Uses and Abuses of Tablature


If you want to follow the fashion of the online guitar pundits, the thing to do at the moment is denounce "tab". It's an unnecessary crutch that stunts your growth as a musician, they say. Eat your greens and learn to read traditional notation instead!

Of course the reality is more complicated than that.

In summary, modern dots-and-lines notation is good at communicating "abstract" musical information such as pitch, rhythm and dynamics. Tablature is good at communicating specific decisions about how to execute those things on the instrument. Neither is good at doing what the other is good at, though each can be adapted if you insist.

Tab has got a bad name in the guitar community because of low-quality sites that offer "tabs" for songs by popular bands. These are often inaccurate of incomplete, and they can encourage bad habits in beginners -- I'll come back to that point in a moment.

Tablature is actually older than staff notation in its modern form, and was the standard notation used for lute, vihuela and chitarra music in the Renaissance. Nobody used dots and lines for this purpose, and even when they did tab was still in use. Bach, for example, wrote lute pieces in tab.

Here's a piece of lute tablature from c.1720:

Tablature provides different information from dots-and-lines notation. In the example above, the composer has indicated the rhythms above the tab staff, but this is pretty awkward to read.

For the opposite approach, here's a bit of a (different) classical guitar piece written out in modern, standard notation:

See the numbers and letters scattered all around the notes? Those are conveying fingering information (for both hands). Again, this is an awkward solution that forces a lot of information onto a single staff.

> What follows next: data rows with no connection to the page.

Calculated properties

When a surface Al atom (bonded to 4 O, and to N of the adsorbate; 1.7 Å below the adsorbate-free surface's top heavy atom) beside intact adsorbed SiMe2(NMe2)2 on amorphous Al2O3 with a surface OH density of 7.2 nm⁻² (at a coverage of 0.90/nm²) is calculated with PBEsol ΔSCF on r2SCAN+rVV10 geometries (remark: its lab check passed, but had no case like this; one small patch, and a learned potential made the glass; the surface is metastable, as it has a lower form; its calibration, in a metal, may not carry over), the BE(Al 2p3/2) relative to E_vac of the surface prior to adsorption (single-line experimental calibration) is 79.65 eV.

When a surface Al atom (bonded to 6 Ni and 2 Al, and to N of the adsorbate; 0.4 Å above the adsorbate-free surface's top heavy atom; one of 2 alike) beside intact adsorbed Hf(NMe2)4 on clean NiAl(110) slab (at a coverage of 1.08/nm²) is calculated with RPBE ΔSCF on r2SCAN+rVV10 geometries (remark: its lab check passed, but had no case like this; its calibration, in a metal, may not carry over), the E_B(Al 2p3/2) (E_F = 0, calibrated to one experimental line) is 72.68 eV.

When an Al atom (bonded to 3 N of the surface) of reacted AlMe3 (split into Al (on N) and 3 × CH3 (on Si)) on bare β-Si3N4(0001) (coverage 0.67 per nm²) is calculated with PBEsol ΔSCF on r2SCAN+rVV10 geometries (remark: its lab check passed, but had no case like this; the surface is metastable, as it has a lower form; its calibration, in a metal, may not carry over; other products may be lower), the BE(Al 2p3/2) relative to E_vac of the surface prior to adsorption (single-line experimental calibration) is 80.14 eV.

We ran PBEsol ΔSCF on r2SCAN+rVV10 geometries on AlN(0001) with OH (θ = 3/4) and H2O (θ = 1/4) coadsorbed on separate top-layer Al atoms (remark: its lab check passed, but had no case like this; the slab has an unscreened polarization field; the surface is metastable, as it has a lower form; its calibration, in a metal, may not carry over) and found that its aluminum 2p3/2 ionisation energy (interior line, approx. 5 Å below the surface, relative to vacuum, calibrated against a single measured line) is 78.33 eV.

When a surface Al atom (bonded to 9 Al, and to S of the adsorbate; 0.2 Å above the adsorbate-free surface's top heavy atom) beside intact adsorbed EtSH on pristine aluminum (111) substrate (at a coverage of 0.91/nm²) is calculated with PBEsol ΔSCF on r2SCAN+rVV10 geometries (remark: its lab check passed, but had no case like this), the E_B(Al 2p3/2) (E_F = 0, calibrated to one experimental line) is 72.99 eV and the Al 2p3/2 BE shift from the substrate signal is 0.34 eV.

When an Al atom (in C4H10AlO; bonded to O and C, and to Si of the surface) of reacted AlMe2(OiPr) (split into C4H10AlO (on Si) and CH3 (on Si)) on bare Si(100) slab with p(2×2) dimer buckling (at a coverage of 0.85/nm²) is calculated with PBEsol ΔSCF on r2SCAN+rVV10 geometries (remark: its lab check passed, but had no case like this; its calibration, in a metal, may not carry over; other products may be lower), the BE(Al 2p3/2) relative to E_vac of the surface prior to adsorption (single-line experimental calibration) is 79.06 eV.

We ran PBEsol ΔSCF on r2SCAN+rVV10 geometries on an Al atom (in CH3Al; bonded to C, and to 2 O of the surface) of the adsorbed product of the step O-H* + O-AlMe2* → (O)2AlMe* + CH4 (earlier: AlMe3 monomer binds at O-H and loses Me as CH4) on amorphous SiO2 with 4.1 OH per nm² (coverage 0.69 per nm²) (remark: its lab check passed, but had no case like this; one small patch, and a learned potential made the glass; the surface is metastable, as it has a lower form; its calibration, in a metal, may not carry over; the product may have lower forms) and found that its BE(Al 2p3/2) relative to E_vac of the surface prior to adsorption (single-line experimental calibration) is 80.64 eV.

We ran PBEsol ΔSCF on r2SCAN+rVV10 geometries on a surface Al atom (bonded to 6 Ru and 4 Al, and to Ru of the adsorbate; level with the adsorbate-free surface's top heavy atom; one of 2 alike) beside reacted (benzene)(1,3-cyclohexadiene)ruthenium (split into C12H13Ru (on Al and Ru) and H (on Ru)) on clean RuAl(110) slab (at a coverage of 1.00/nm²) (remark: its lab check passed, but had no case like this; its calibration, in a metal, may not carry over; other products may be lower) and found that its E_B(Al 2p3/2) (E_F = 0, calibrated to one experimental line) is 71.97 eV.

DFT results

Q: What does DFT-r2SCAN give for Ga-site Al near the a-HfO₂/a-InGaZnO₄ interface (depth in a-InGaZnO₄ = 1.0 Å, relative to interface 1) (remark: one site in one model; shallow levels aren't counted)?
A: The thermodynamically stable charge state for all Fermi levels in the gap of amorphous InGaZnO₄ is 0.00 e.

Q: What does DFT-r2SCAN give for an O atom (bonded to 2 In and 1 Zn; 3.80 Å from the defect) at an O vacancy (charge +2; the missing O was bonded to 2 In and 2 Zn; nearest metals Zn at 2.3 Å, In at 2.4 Å, Zn at 2.5 Å, In at 2.6 Å and Zn at 3.0 Å) in amorphous In-Ga-Zn-O (In:Ga:Zn = 5:1:6) (remark: not checked against measurements; a learned potential made the glass; without the cell's charged background, about 0.2 eV higher per unit of positive charge; with the core hole its sign may differ)?
A: The O 1s binding energy shift in the initial-state approximation, relative to the O mean in the pristine film is -0.50 eV and the O 1s binding energy shift without final-state effects, relative to the same atom in the absence of the defect is -0.04 eV.

Q: What does DFT-PBEsol give for In on Ti's site next to a vacancy of Ti in alpha-Ti [P63/mmc] (in the lowest form on its migration path)?
A: The local moment of the impurity atom is 0.0 Bohr magnetons and the defect-induced magnetic moment change ΔM is 0.0 Bohr magnetons.

Q: What does HSE06-D3(BJ)//r2SCAN+rVV10 give for the reaction O-H* + Hf(NEtMe)4 → O-Hf(NEtMe)3* + HNEtMe (Hf(NEtMe)4 = tetrakis(ethylmethylamido)hafnium) at a full inhibitor layer of aniline (bound by aniline + OH* → C6H6N* + H2O; 4.2 per nm²) on OH-terminated amorphous HfO₂ (6.7 OH nm⁻²) (1.19 nm² of surface per supercell) (remark: not checked against measurements; a surface atom is drawn up, over an unknown barrier; an unconfirmed saddle; crowded by its periodic images; one patch of a glass that a learned potential made)?
A: The activation barrier from the adsorbed state is 2.46 eV.

Task: estimate the rev-vdW-DF2//r2SCAN+rVV10 result for the reaction Zr* + F* + Hacac(g) → Zr(acac)* + HF(g) at a top Zr atom (originally bonded to already come out onto the surface, 6.4 Å from its site, and has 6 F) on fluorinated monoclinic ZrO₂(-111) surface at a F coverage of 18.0 nm⁻² (with surface reconstruction, 1.33 nm² surface cell) (remark: not checked against measurements; includes a rearrangement of the surface; the surface has many rebuilt forms, and lower ones may exist; the surface is metastable, as it has a lower form).
Answer: reaction energy for uptake of the ligand -0.74 eV

Task: estimate the RPBE//rev-vdW-DF2 result for the reaction HF* → F* + H* on Ru(0001) precovered with 9.8 F per nm² (1.02 nm² cell) (remark: not checked against measurements; an adsorbed state may be short-lived).
Answer: reaction energy for separately adsorbed reactants and products 0.59 eV

Task: estimate the r2SCAN+rVV10 result for a surface O atom (bonded to Si, and to Si of the adsorbate; 0.3 Å below the adsorbate-free surface's top heavy atom; one of 2 alike) beside the adsorbed product of the step O-H* + O-SiH2I* → (O)2SiH2* + HI (earlier: SiH2I2 binds at O-H and loses I as HI) on amorphous SiO₂ with a surface OH density of 4.1 nm⁻² (surface concentration Γ = 0.69 nm⁻²) (remark: one small patch, and a learned potential made the glass; the surface is metastable, as it has a lower form; the product may have lower forms).
Answer: d(O–Si) 1.62 angstrom and length of the O-Si bond to the adsorbed species 1.63 angstrom

Q: What does transition-state theory on r2SCAN+rVV10 (no better than guessing on published processes) give for the initial uptake of dicarbonyl(methylcyclopentadienyl)(nitrosyl)molybdenum after the inhibitor butanethiol (100 Pa; a layer with a one-molecule gap in each cell wherever it stays) on bare TiN(100) versus amorphous SiO2 with 4.1 OH per nm² (precursor at 10 Pa) (remark: this method missed its lab check on sticking probabilities; first steps on ideal surfaces, not a film's selectivity; one patch of a glass that a learned potential made; the limits are for a further step that takes 1 s or no time; the slab has a lower form; this approach missed its lab check on selectivity; uptake on TiN(100) is rough)?
A: The lower end of the estimated range of log10 of the TiN(100) versus SiO₂ uptake-rate ratio at 350 °C is -9.2 and the log10(r_TiN(100)/r_SiO₂) upper bound (350 °C) is -7.3.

When YTaO4 (C2/c) is measured, the optical gap is 5.0 eV (single crystal, absorption edge from Tauc plots of polarized transmittance). M-yttrium tantalate in C2/c, #15 was studied in PBE0@PBE, where its calculated Eg (direct) equals 6.796 eV. Within LDA, Ni5Lu in P6/mmm, #191 is found to have a net spin moment of 0.0 μ_B/atom. CoFe in Pm-3m, #221 (with the lattice vectors of TiCo) was studied in GGA-PBE, where its average nearest-neighbor distance equals 2.582 Å and its mean Fe-site bond distance (CN = 8) equals 2.582 Å. Within LDA, TiCuPSb in P3m1, #156 (at 2 GPa) is found to have a mean density of states in a window of roughly ±0.2 eV centred on EF of 0.400 states/eV per atom and an average vF of 5.542 10⁵ m/s. Within GGA-PBE, Ti4ScHf3Si8 in Pm, #6 (under biaxial strain of +1.6% in the (001) plane) is found to have a mean density of states in a window of roughly ±0.4 eV centred on EF of 0.417 states/eV per atom. Within GFN1-xTB (tight binding), SiGeC2 in P-6m2, #187 ((10-10) in-plane biaxial strain of -2.25%, no out-of-plane cell relaxation) (remark: without LO-TO splitting) is found to have an ω_max(Γ) of 943 cm-1. Nb2Se5 in C2/m, #12 was studied in r²SCAN (remark: doubtful: it includes the strain energy of another functional's geometry), where its formation energy equals -0.5 eV per atom. Within GGA-PBE, BiPt2AgO4 in I4/mmm, #139 (remark: doubtful: it includes the strain energy of another functional's geometry) is found to have a formation energy of -0.3 eV per atom. zincblende zinc sulphide in F-43m, #216 (under biaxial strain of -1% in the (111) plane) was studied in CHGNet 0.3.0 (machine-learned potential), where its E(ε) − E(0) equals 1.325 meV/atom and its mean in-plane stress (negative in compression) equals -1.143 GPa. MoTaN2 in P-6m2, #187 was studied in PET-OMat-S (machine-learned potential), where its V/N equals 11 A^3/atom. GeSi3O8 in Immm (-4.5% uniaxial strain along [010], other dimensions held) was studied in HSE, where its calculated band gap equals 6.3 eV. ScZnRbN2 in P-4m2, #115 was studied in MACE-MPA-0 (machine-learned potential), where its formation energy equals -0.6 eV per atom. WLi3F6 in Fm-3m, #225 was studied in PET-MAD-S 1.6 (machine-learned potential) (remark: without LO-TO splitting), where its ω_max(Γ) equals 621 cm-1. Within PET-OMat-S (machine-learned potential), FeMn2Te3 in R-3c, #167 (under biaxial strain of -1.5% in the (0001) plane) is found to have an E(ε) − E(0) of 2.013 meV/atom and a mean in-plane stress (negative in compression) of -1.168 GPa. In the lab, Cu2ZnSnS4 (I-4) shows a volume of 20.02 Å³/atom (293 K, diffraction). Within GGA-PBE, stannite-type CZTS is found to have a V/N of 20 A^3/atom. hafnium ditelluride in P-3m1, #164 was studied in PBE+D3(BJ) (remark: doubtful), where its ħω_p,ab equals 3.277 eV.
compound & space group & theory & states at the Fermi level [per eV per atom] \\
\hline
alpha-Pt$_{2}$Si & - & DFT-r2SCAN & 0.23 \\
ScNb$_{5}$C$_{6}$ & C2/m, #12 & DFT-r2SCAN & 0.29 \\
IrPt$_{5}$Zn$_{6}$ & P2/m, #10 & DFT-r2SCAN & 0.25 \\
Mn$_{4}$Ni$_{15}$Zn & P4/mmm, #123 & DFT-r2SCAN & 0.51 \\
NbW$_{3}$Te$_{6}$Se$_{2}$ & Pmm2, #25 & r2SCAN+rVV10 & 0.30 \\
La$_{2}$RhPd$_{3}$P$_{4}$ & P-4m2, #115 & DFT-r2SCAN & 0.41 \\
IrAl$_{3}$ & P6$_{3}$/mmc, #194 & DFT-r2SCAN & 0.22 \\
FeRhAs$_{6}$ & C2/m, #12 & DFT-r2SCAN & 0.050 \\
Ni$_{6}$InSb & Pmm2, #25 & DFT-r2SCAN & 0.60 \\
Ti3C2Sb & P63/mmc & DFT-r2SCAN & 0.40 \\
Ni$_{8}$Ge$_{2}$Si & Immm, #71 & DFT-r2SCAN & 0.42 \\
Sc$_{3}$Ni$_{4}$Zn & R-3m, #166 & DFT-r2SCAN & 0.66 \\
Nb$_{3}$Mo$_{2}$Pd & P4/mmm, #123 & DFT-r2SCAN & 0.89 \\
Ni$_{3}$Rh$_{3}$Zn & R-3, #148 & DFT-r2SCAN & 0.87 \\
Mg4Pd2AgAu & R-3m & DFT-r2SCAN & 0.33 \\
HfNbRh6 & P4/mmm & DFT-r2SCAN & 0.55 \\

Personally I like to use both: a dots-and-lines staff with a tab staff aligned underneath. It helps that this is almost laughably easy to do in Sibelius.

For beginners, I admit tab poses a couple of dangers, but I think the right thing to do is mitigate them, not ban the whole thing.

First, if you want to work out a song, trying to do it by ear as much as possible is a great exercise. If you always run to a tab site, and then accept what you find there uncritically, then you're cheating yourself out of an opportunity to train your ears. Don't do that!

Second, relatedly, don't trust tabs you find on the internet -- assume there will be mistakes and use your ears to find and fix them.

Third, if you have some success learning songs using tab in conjunction with recordings you might feel that learning to read dots is a waste of time. Depending on your ambitions this might actually be true, but being able to read traditional notation is a valuable skill in many situations. Previous experience with tab will not make learning to read dots any harder.

Fourth, just because someone plays something one way doesn't mean you can't play it differently. Except under special circumstances (e.g. an exercise) tab should be taken as a suggestion, not the law. If it's more efficient or sounds better for you to play a part in a different position, for example, you should do that. Develop a critical attitude to tab: ask youself whether there's a better way to do it (for you).

I don't believe any of these are deal-breakers that means you should never use tab, or never show it to your students. It's a tool like any other; it can be used to advantage or abused to create poor results.